Not a day goes by, it seems, when the media isn’t carrying another story about sexual assaults on our college and university campuses. And it’s not just an issue at jock-party-frat schools like Virginia, it’s also happening at elite schools like MIT. But while educators and parents alike struggle to find answers to what appears to be a growing problem, leave it to the gun folks to come up with the same solution that they use in every discussion about crime and safety, namely, get yourself a gun.
I am referring to an organization called Students for Concealed Carry, which has the requisite website, Facebook page and Twitter channel, all devoted to the idea that students should be allowed to carry guns on college campuses because self-protection is a “human right” and everyone knows that the best way to protect yourself is by carrying a gun. Of course the organization is not affiliated with the NRA and is at pains to present itself in a non-partisan way, its leadership representing “conservatives, moderates, liberals, Republicans, Democrats, Libertarians, Independents, etc.”
I’m always amazed at how non-partisan these pro-gun groups claim to be. Of course I have never seen any of these groups ever advocate a gun policy that wasn’t straight out of the RNC playbook, but that’s neither here nor there. After all, self-protection shouldn’t be a partisan issue, right? Except for one little thing. By advocating self-protection with a gun, groups like Students for Concealed Carry aren’t advancing human rights at all and they certainly aren’t promoting strategies that make us more safe. The leadership of this organization, whether they know it or not, is advancing an agenda that has not only been discredited in terms of research, but has been cynically promoted by the gun lobby as a way to sell more guns.

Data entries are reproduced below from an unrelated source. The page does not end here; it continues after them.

Relaxed structures: amorphous SiO2/HfO2 with an oxide layer of 75% Cs and 25% Ac

Each slab has the added oxide between SiO2 below and HfO2 above. Learned potentials melted, quenched and relaxed it. DFT then relaxed only its middle, for up to 12 steps.

A slab (Ac2Cs6Hf24O102Si24), relaxed in r2SCAN:
158
Lattice="10.5 0 0 0 10.5 0 0 0 30" pbc="T T F"
O 6.418 1.572 5.1
O 6.151 4.342 5.126
O 4.098 6.416 5.101
O 1.29 6.825 5.146
O 9.166 7.465 5.246
O 8.534 3.008 5.273
O 7.341 9.453 5.407
O 0.769 2.7 5.672
Si 6.956 3.012 5.67
O 10.021 4.987 5.735
Si 5.498 5.743 5.734
O 6.619 6.899 5.678
O 4.811 10.078 5.665
Si 2.75 7.057 5.84
Si 6.309 0.128 5.86
Si 10.364 6.546 5.876
Si 7.791 7.989 5.96
O 2.642 0.963 6.13
Si 9.867 3.431 6.081
O 2.774 8.665 6.071
Si 3.431 10.082 6.494
Si 2.055 2.389 6.629
O 3.116 3.634 6.649
O 5.06 5.32 7.24
O 2.64 6.227 7.234
O 6.863 2.955 7.303
O 6.517 0.387 7.445
O 10.346 6.828 7.487
Si 3.524 4.917 7.593
O 8.091 8.083 7.568
O 9.66 3.035 7.656
O 3.594 10.123 8.101
O 1.585 2.335 8.187
Si 6.589 1.735 8.33
Si 9.029 7.041 8.407
O 8.13 5.674 8.581
Si 0.28 3.023 8.863
O 5.173 1.914 9.065
O 3.411 4.53 9.118
O 7.766 1.569 9.412
O 0.629 4.543 9.352
O 6.173 6.972 9.403
Si 3.384 9.763 9.65
Si 6.946 5.567 9.729
O 9.234 7.848 9.815
O 5.816 4.452 9.943
O 2.034 8.952 9.973
O 4.559 8.788 10.132
O 10.427 2.197 10.222
O 3.581 0.604 10.591
Si 4.809 1.688 10.611
Si 4.094 4.561 10.59
Si 5.232 7.442 10.593
Si 7.706 1.1 10.945
Si 1.059 5.024 10.862
O 0.979 6.646 10.962
O 4.357 6.163 11.148
O 8.353 10.115 11.123
O 7.631 5.744 11.23
Si 9.205 8.718 11.175
Si 1.515 8.15 11.32
O 6.124 1.072 11.399
O 4.377 3.055 11.35
O 2.511 4.561 11.386
O 0.193 9.059 11.685
Si 10.078 2.64 11.781
O 10.402 4.282 11.803
O 8.45 2.208 11.877
O 6.123 7.822 11.908
Si 7.358 6.817 12.422
O 8.617 7.856 12.439
O 2.544 8.197 12.532
O 0.266 1.967 13.024
Cs 2.616 0.584 13.406
O 6.89 6.259 13.829
Ac 4.386 7.265 13.874
Cs 5.945 3.467 14.12
Cs 8.31 10.343 14.299
Cs 1.014 4.409 14.568
O 5.534 9.491 14.643
O 3.781 5.326 15.08
O 3.87 8 16.2
O 3.786 0.826 16.397
Hf 4.889 9.634 16.407
Cs 7.81 6.897 17.135
Ac 3.333 5.906 17.283
O 5.642 3.232 17.433
O 1.133 6.837 17.49
O 6.574 9.803 17.476
Hf 3.91 2.213 17.739
O 2.323 3.481 17.697
Cs 1.051 10.025 17.675
O 4.42 8.952 18.945
O 10.384 1.887 19.143
O 9.625 8.246 19.051
O 2.747 1.381 19.233
O 4.621 4.818 19.216
O 10.162 4.881 19.201
O 5.3 1.556 19.335
Hf 0.586 6.85 19.331
Hf 1.154 3.382 19.433
Hf 6.229 3.63 19.356
Hf 6.172 9.984 19.398
O 7.376 5.252 19.509
O 2.06 5.429 19.809
O 7.96 0.17 20.051
O 1.898 8.158 20.192
O 6.918 8.374 20.289
O 7.809 2.977 20.529
Hf 9.256 1.524 20.73
Hf 8.873 4.841 20.745
Hf 3.705 8.46 20.734
Hf 3.855 1.641 20.847
Hf 8.801 8.727 20.757
Hf 3.61 4.941 20.895
O 2.47 3.186 20.986
O 9.763 6.748 21.226
O 5.027 3.319 21.275
O 10.252 3.337 21.338
O 4.518 6.748 21.3
O 4.689 10.266 21.272
O 10.114 10.256 21.375
O 3.626 1.526 22.969
O 8.876 1.526 22.972
O 3.626 5.029 22.969
O 8.876 5.027 22.971
O 3.627 8.526 22.968
O 8.876 8.525 22.971
O 0.903 1.524 23.171
O 6.155 1.526 23.167
O 0.904 5.023 23.169
O 6.155 5.025 23.166
O 0.905 8.524 23.168
O 6.154 8.526 23.165
Hf 5.043 3.276 23.452
Hf 10.292 3.273 23.457
Hf 5.042 6.775 23.451
Hf 10.292 6.773 23.456
Hf 5.043 10.277 23.453
Hf 10.293 10.272 23.456
Hf 2.379 1.523 24.556
Hf 7.629 1.524 24.556
Hf 2.38 5.022 24.556
Hf 7.629 5.025 24.556
Hf 2.381 8.522 24.555
Hf 7.628 8.525 24.555
O 3.675 3.275 24.924
O 8.925 3.276 24.93
O 3.676 6.776 24.927
O 8.925 6.776 24.931
O 3.676 10.275 24.925
O 8.925 10.274 24.929
O 1.234 3.273 24.984
O 6.484 3.276 24.98
O 1.236 6.773 24.981
O 6.484 6.776 24.978
O 1.234 10.272 24.981
O 6.484 10.276 24.978

A slab (Ac2Cs6Hf24O102Si24), relaxed in r2SCAN:
158
Lattice="10.5 0 0 0 10.5 0 0 0 30" pbc="T T F"
O 5.259 4.156 5.137
O 2.559 4.74 5.067
O 4.433 6.752 5.081
O 10.474 4.151 5.404
Si 4.066 5.213 5.515
O 2.59 8.597 5.514
O 5.955 1.586 5.622
O 5.133 9.379 5.577
O 7.864 3.404 5.815
O 10.284 9.016 5.792
Si 4.122 8.143 5.92
Si 6.244 3.152 6.001
Si 1.242 4.993 6.019
O 0.971 6.608 6.05
O 7.634 10.082 6.078
Si 6.064 0.06 6.235
Si 1.165 8.214 6.221
Si 9.262 3.897 6.479
Si 8.955 9.348 6.717
O 3.843 5.244 7.114
O 9.126 5.378 7.121
O 8.441 7.936 7.291
O 5.896 3.523 7.547
O 4.256 7.725 7.518
O 1.379 4.453 7.57
O 5.434 0.229 7.735
O 9.848 2.943 7.693
O 1.408 8.662 7.754
O 6.817 6.023 7.895
O 9.446 10.3 7.931
Si 8.358 6.497 7.971
Si 3.867 6.323 8.308
Si 6.134 4.733 8.608
Si 0.545 3.571 8.668
O 2.443 6.513 8.966
Si 5.778 10.281 9.202
O 4.863 5.536 9.306
Si 1.741 7.939 9.26
Si 8.739 0.397 9.354
O 1.516 2.508 9.416
O 7.355 10.063 9.435
O 8.693 6.542 9.516
O 4.986 1.058 9.79
O 0.044 4.664 9.782
O 5.226 8.915 9.825
O 8.199 1.894 9.858
O 6.827 4.037 9.872
O 0.465 7.411 10.13
Si 9.998 6.102 10.339
O 2.763 8.633 10.339
O 9.688 0.001 10.575
Si 1.84 1.892 10.896
Si 7.335 2.886 10.878
O 1.651 0.281 11.063
Si 4.213 8.816 11.082
Si 4.708 1.32 11.327
O 3.35 2.24 11.465
O 6.106 2.084 11.741
Si 0.151 0.512 11.816
O 0.521 2.192 11.839
O 9.529 5.954 11.861
O 4.416 10.287 11.916
O 8.181 3.645 12.013
O 4.716 7.618 12.014
O 6.974 5.998 12.508
Cs 7.75 8.916 12.585
Si 8.368 5.123 12.778
O 4.463 5.131 13.03
Si 5.402 6.367 12.981
Cs 1.603 5.119 13.208
O 10.243 10.344 13.156
O 8.934 5.005 14.238
Cs 2.279 9.526 14.209
O 5.665 7.176 14.369
Cs 4.216 2.864 14.634
O 5.368 9.489 15.609
Si 5.08 7.872 15.765
O 1.622 4.375 15.943
O 3.485 7.637 15.972
Cs 6.877 4.706 16.341
Cs 8.459 10.207 16.276
O 2.954 0.81 16.392
Hf 10.483 4.868 16.788
O 5.987 7.298 16.959
Hf 4.583 0.128 17.121
O 5.769 1.667 17.076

The nonsense about the protective value of gun ownership started in 1994 when a criminologist named Gary Kleck published the results of a telephone survey in which he asked people whether they had ever used a gun to prevent a crime from taking place. On the basis of 213 responses, Kleck stated that armed Americans prevented upwards of 2.5 million serious crimes annually, even though he made no effort to validate whether people were telling him the truth, or whether the person against whom they brandished a gun was actually going to commit a crime. The study was manna from heaven for the gun industry, which was trying to figure out how to replace its traditional hunting market with new reasons for people to own guns. And since the early 1990’s which saw a major rise in urban crime largely due to the spread of crack cocaine, connecting the public fear of crime with the supposed protective value of a gun made perfect marketing sense.
I wrote a detailed critique of Kleck’s so-called research in my latest book on guns, and pointed out that the biggest problem with his argument was the fact that his survey only asked respondents if they had resisted a crime by using a gun. It seemed to me that if you really wanted to prove that guns were a positive means for self-protection, the least you would have to do is compare the outcome of using a gun for self-defense with other options, such as running away, yelling or calling the cops.
But that research has finally been done and the author of that study, first published in 2005 and just republished this year, is none other than the selfsame Gary Kleck. And guess what the champion of gun self-defense found when he compared using a gun to other forms of self-defense in instances of rape and assault? There was really no difference at all. Oh, there were a few caveats about not having enough data to understand exactly whether guns made a difference or not, but the bottom line is that you don’t defend yourself from a rape or an assault any better if you do or don’t carry a gun. The folks who run Students for Concealed Carry might want to rethink their ideas.